James Gillray@200: Caricaturist without a Conscience?

The Ashmolean Museum, Oxford & New College, Oxford present:
A one-day symposium to be held at the Ashmolean Museum
Saturday 28 March 2015

CFP deadline: 15 November 2014

Programme will be announced: 21 November 2014

James Gillray’s reputation in the two centuries since his death has been as varied and layered as his prints. Trained at the Royal Academy, he failed at reproductive printmaking, yet became, according to the late-eighteenth-century Weimar journal London und Paris, one of the greatest European artists of the era. Napoleon, from his exile on St Helena, allegedly remarked that Gillray’s prints did more to run him out of power than all the armies of Europe. In England, patriots had hired him to propagandize against the French and touted him as a great national voice, but he was an unreliable gun-for-hire. At a large public banquet, during the heat of anti-Revolutionary war fever, he even raised a toast to his fellow artist, the regicide, Jacques-Louis David. Gillray produced a highly individual, highly schooled, and often outlandish body of work with no clear moral compass that undermines the legend of the caricaturist as the voice and heart of the people, so that the late Richard Godfrey described him as a caricaturist without a conscience. Following 2001 and 2004 retrospectives in London and New York, and fuelled by scholarship of a new generation of thinkers, our era’s Gillray is just now coming into focus.

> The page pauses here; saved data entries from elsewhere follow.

When YNbO4 (Cmmm) is calculated with GGA-PBEsol, the bulk modulus is 182 GPa.
When ScAgZnAl intermetallic (F-43m) (+3% biaxial strain in the (001) plane) is calculated with r²SCAN, the density is 5.890 g/cm³, the mean distance to the nearest neighbour is 2.824 Å, the shortest distance from Zn to its first shell of neighbours is 2.824 Å, the longest distance from Zn to its first shell of neighbours is 2.824 Å and the strain normal to the (001) plane is -3.599 %.
When the cesium rubidium platinum hydride CsRbPtH2 (R3m) is calculated with WC, the mean electron mass is 0.70 electron masses.
When MgVO3 (Cmcm) (+0.8% biaxial strain in the (100) plane) is calculated with HISS, the volume is 14 Å³ per atom. In the lab, unstrained MgVO3 (Cmmm) shows a volume of 13.88 Å³/atom (diffraction).
We ran non-SCC DFTB+LJ (tight binding) on methane (C2/c) and found that its theoretical smallest direct gap is 20.56 eV.
When LuBiO4 (C2/c) is calculated with HSE, the lattice constant a is 7.186 Å, the lattice constant b is 11.01 Å, the lattice constant c is 5.186 Å, the density is 9.759 g/cm³, the mean distance to the nearest neighbour is 2.059 Å and the β of the conventional cell is 132.0 °.
When RhCu2Mg3 intermetallic (P4/mmm) is calculated with GGA-PBEsol, the volume is 15 Å³ per atom.
When Sc2AsPO6 (R3m) is calculated with MS1 (remark: doubtful), the mean electron mass is 2.60 electron masses.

To commemorate the 200th anniversary of Gillray’s death, and in conjunction with the Ashmolean Museum’s exhibition, Love Bites: Caricatures of James Gillray (26 March-21 June 2015), based on New College’s outstanding collection, we are organising a one-day conference at the Ashmolean Museum to hear and see the latest Gillray scholarship.

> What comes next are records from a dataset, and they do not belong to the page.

Task: estimate the HSE06 ΔSCF on r²SCAN+rVV10 geometries result for a surface O atom (bonded to 2 Si, and to Al of the adsorbate; 2.3 Å below the adsorbate-free surface's top heavy atom) beside intact adsorbed AlMe2(OiPr) on amorphous SiO2 surface with Si-CH3 species at an areal density of 4.1 nm⁻² (surface concentration Γ = 0.69 nm⁻²) (remark: its lab check passed, but had no case like this; one small patch, and a learned potential made the glass).
Answer: EB(O 1s) (adsorbate-free surface E_vac = 0, calibrated to one experimental line) 537.24 eV and O 1s BE shift from the substrate signal -0.04 eV

Q: What does PBEsol ΔSCF on r²SCAN+rVV10 geometries give for a surface O atom (bonded to 2 Hf, and to C of the adsorbate; level with the adsorbate-free surface's top heavy atom) beside intact adsorbed acetic acid on HfO2(-111) (monoclinic, clean surface) (surface concentration Γ = 0.76 nm⁻²) (remark: its lab check passed, but had no case like this; at best metastable, as a reacted form is lower)?
A: The EB(O 1s) (adsorbate-free surface E_vac = 0, calibrated to one experimental line) is 536.72 eV and the O 1s BE shift from the substrate signal is 1.07 eV.

Q: What does RPBE ΔSCF on r²SCAN+rVV10 geometries give for an O atom (bonded to 3 W of the surface; one of 3 alike) of reacted O3 (split into 3 × O (on W)) on adsorbate-free W (110) facet (surface concentration Γ = 0.88 nm⁻²) (remark: its lab check passed, but had no case like this; other products may be lower)?
A: The O 1s binding energy (referenced to the Fermi level, calibrated to one measured line) is 530.58 eV.

Task: estimate the r²SCAN ΔSCF on r²SCAN+rVV10 geometries result for a surface O atom (bonded to 3 Ru, and to Zr of the adsorbate; 0.1 Å above the adsorbate-free surface's top heavy atom) beside intact adsorbed Zr(NMe2)4 on Ru(0001), with a quarter layer of O in hcp hollows (2×2) (coverage 0.99 per nm²) (remark: its lab check passed, but had no case like this).
Answer: O 1s binding energy (referenced to the Fermi level, calibrated to one measured line) 530.39 eV

Task: estimate the PBEsol ΔSCF on r²SCAN+rVV10 geometries result for a surface O atom (bonded to H, and to C of the adsorbate; donating an H bond to O; 1.1 Å below the adsorbate-free surface's top heavy atom) beside reacted HCHO (turned into CH3O2 (with OH from the slab, on Al)) on a-Al2O3 (7.2 OH/nm²) (surface concentration Γ = 0.90 nm⁻²) (remark: one small patch, and a learned potential made the glass; the surface is metastable, as it has a lower form; other products may be lower).
Answer: EB(O 1s) (adsorbate-free surface E_vac = 0, calibrated to one experimental line) 537.65 eV and O 1s BE shift from the substrate signal 1.61 eV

We seek proposals for papers that address any aspect of Gillray’s work or that consider artistic duty or purposeful negligence of duty in the period around 1800. Comparative, formal, contextual, and theoretical approaches to Gillray and our theme are all welcome. Proposals should be a maximum of 200 words and be accompanied by a short biographical statement.

Organised by Todd Porterfield, Université de Montréal; Martin Myrone, Tate Britain; and Michael Burden, New College, Oxford; with Ersy Contogouris, Université de Montréal.

All enquiries should be addressed initially to the New College Dean’s Secretary, Jacqui Julier, jacqui.julier@new.ox.ac.uk, to whom all abstracts should be submitted by:
15 November 2014

The programme will be announced on 21 November 2014.